*PROBLEM STATEMENT*
List every different name starting with "vhost_" that appears in the vhost patch email below, giving each one once, in order of first appearance.

*TEXT SHOWN*
○ ○ ○
Signed-off-by: Chuanyu Qin <qinchuanyu@huawei.com>
---
  drivers/vhost/net.c |   10 +++++++++-
  1 files changed, 9 insertions(+), 1 deletions(-)

diff --git a/drivers/vhost/net.c b/drivers/vhost/net.c
index a0fa5de..9bc0a15 100644
--- a/drivers/vhost/net.c
+++ b/drivers/vhost/net.c
@@ -322,7 +322,9 @@ static void vhost_zerocopy_callback(struct ubuf_info 
*ubuf, bool success)
  	 * (the value 16 here is more or less arbitrary, it's tuned to trigger
  	 * less than 10% of times).
  	 */
-	if (cnt <= 1 || !(cnt % 16))
+	smp_rmb();
+	if ((!(vq->used_flags & VRING_USED_F_NO_NOTIFY))
+			&& (cnt <= 1 || !(cnt % 16)))
  		vhost_poll_queue(&vq->poll);

  	rcu_read_unlock_bh();
@@ -386,6 +388,12 @@ static void handle_tx(struct vhost_net *net)
  				vhost_disable_notify(&net->dev, vq);
  				continue;
  			}
+			/* there might skb been freed between last
+			* vhost_zerocopy_signal_used and vhost_enable_notify,
+			* so one more check is needed.
+			*/
+			if (zcopy)
+				vhost_zerocopy_signal_used(net, vq);
  			break;
  		}
  		if (in) {
-- 
1.7.3.1.msysgit.0



^ permalink raw reply related	[flat|nested] 8+ messages in thread

* Re: [PATCH] vhost: make vhost_zerocopy_callback more efficient by poll_queue base on vhost status
  2014-02-25  6:55 [PATCH] vhost: make vhost_zerocopy_callback more efficient by poll_queue base on vhost status Qin Chuanyu
@ 2014-02-25  7:38 ` Jason Wang
  2014-02-25  7:53   ` Qin Chuanyu
  0 siblings, 1 reply; 8+ messages in thread
From: Jason Wang @ 2014-02-25  7:38 UTC (permalink / raw)
○ ○ ○
*INFORMATION SHOWN*
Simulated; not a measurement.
{"series": "Si on Li's site in different crystals", "what_changes": "the host, in order of its band gap", "about": "These values are gathered from the members' own records, and the series may have further members that aren't given here. A pair of members is compared in the methods that have both. The methods disagree on it if two put it in opposite orders, each by more than any stated margin, and it's otherwise too close to tell if one is within that margin. Signs are counted likewise. A percentage is null where the mean size is within the margin. Agreement between methods doesn't show that they're right.", "quantities": [{"quantity": "formation energy from the elements at 0 K, with the Fermi level in mid-gap, in eV", "methods_and_checks": ["The guest comes from its element at 0 K, and any atom that it replaces returns to its own, so no compound limits their chemical potentials. The Fermi level is in the middle of HSE06's gap, and each method has its own lowest charge there. The elements have r²SCAN's structures and magnetic orders in each method, but for weak moments and moves worth under 0.05 eV, and any change that r²SCAN found in a larger supercell is added in each. Unless it's noted otherwise, the r²SCAN and rev-vdW-DF2 values are VASP's, shifted by our DFT code's difference from it on single points in r²SCAN. The HSE06 value comes from the same code and supercells as its levels, with no dispersion forces. The rev-vdW-DF2 value comes from single points in VASP on r²SCAN's structures and spins, at each charge within 0.5 eV of the lowest in r²SCAN. HSE06's and rev-vdW-DF2's formation energies haven't been checked against measurements."], "members": [{"member": "LiNbO3 (R3c)", "r²SCAN": -2.83, "HSE06": -2.68, "rev-vdW-DF2": -2.51}, {"member": "LiTaO3 (R3c)", "r²SCAN": -1.79, "HSE06": -1.95, "rev-vdW-DF2": -1.62}], "agreement": {"margin": 0.1, "all methods": {"on_each_member's_sign": {"agree": 2, "disagree": 0}, "on_each_pair's_order": {"agree": 1, "disagree": 0}}, "HSE06 against r²SCAN": {"on_each_member's_sign": {"agree": 2, "disagree": 0}, "on_each_pair's_order": {"agree": 1, "disagree": 0}, "mean_difference": -0.005, "mean_absolute_difference_as_percent_of_the_mean_size": 6.7, "mean_absolute_difference_in_changes_between_members_as_percent_of_their_mean_size": 29.8}, "rev-vdW-DF2 against r²SCAN": {"on_each_member's_sign": {"agree": 2, "disagree": 0}, "on_each_pair's_order": {"agree": 1, "disagree": 0}, "mean_difference": 0.245, "mean_absolute_difference_as_percent_of_the_mean_size": 10.6, "mean_absolute_difference_in_changes_between_members_as_percent_of_their_mean_size": 14.4}}}]}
○ ○ ○
*RESPONSE*
vhost_zerocopy_callback
vhost_poll_queue
vhost_net
vhost_disable_notify
vhost_zerocopy_signal_used
vhost_enable_notify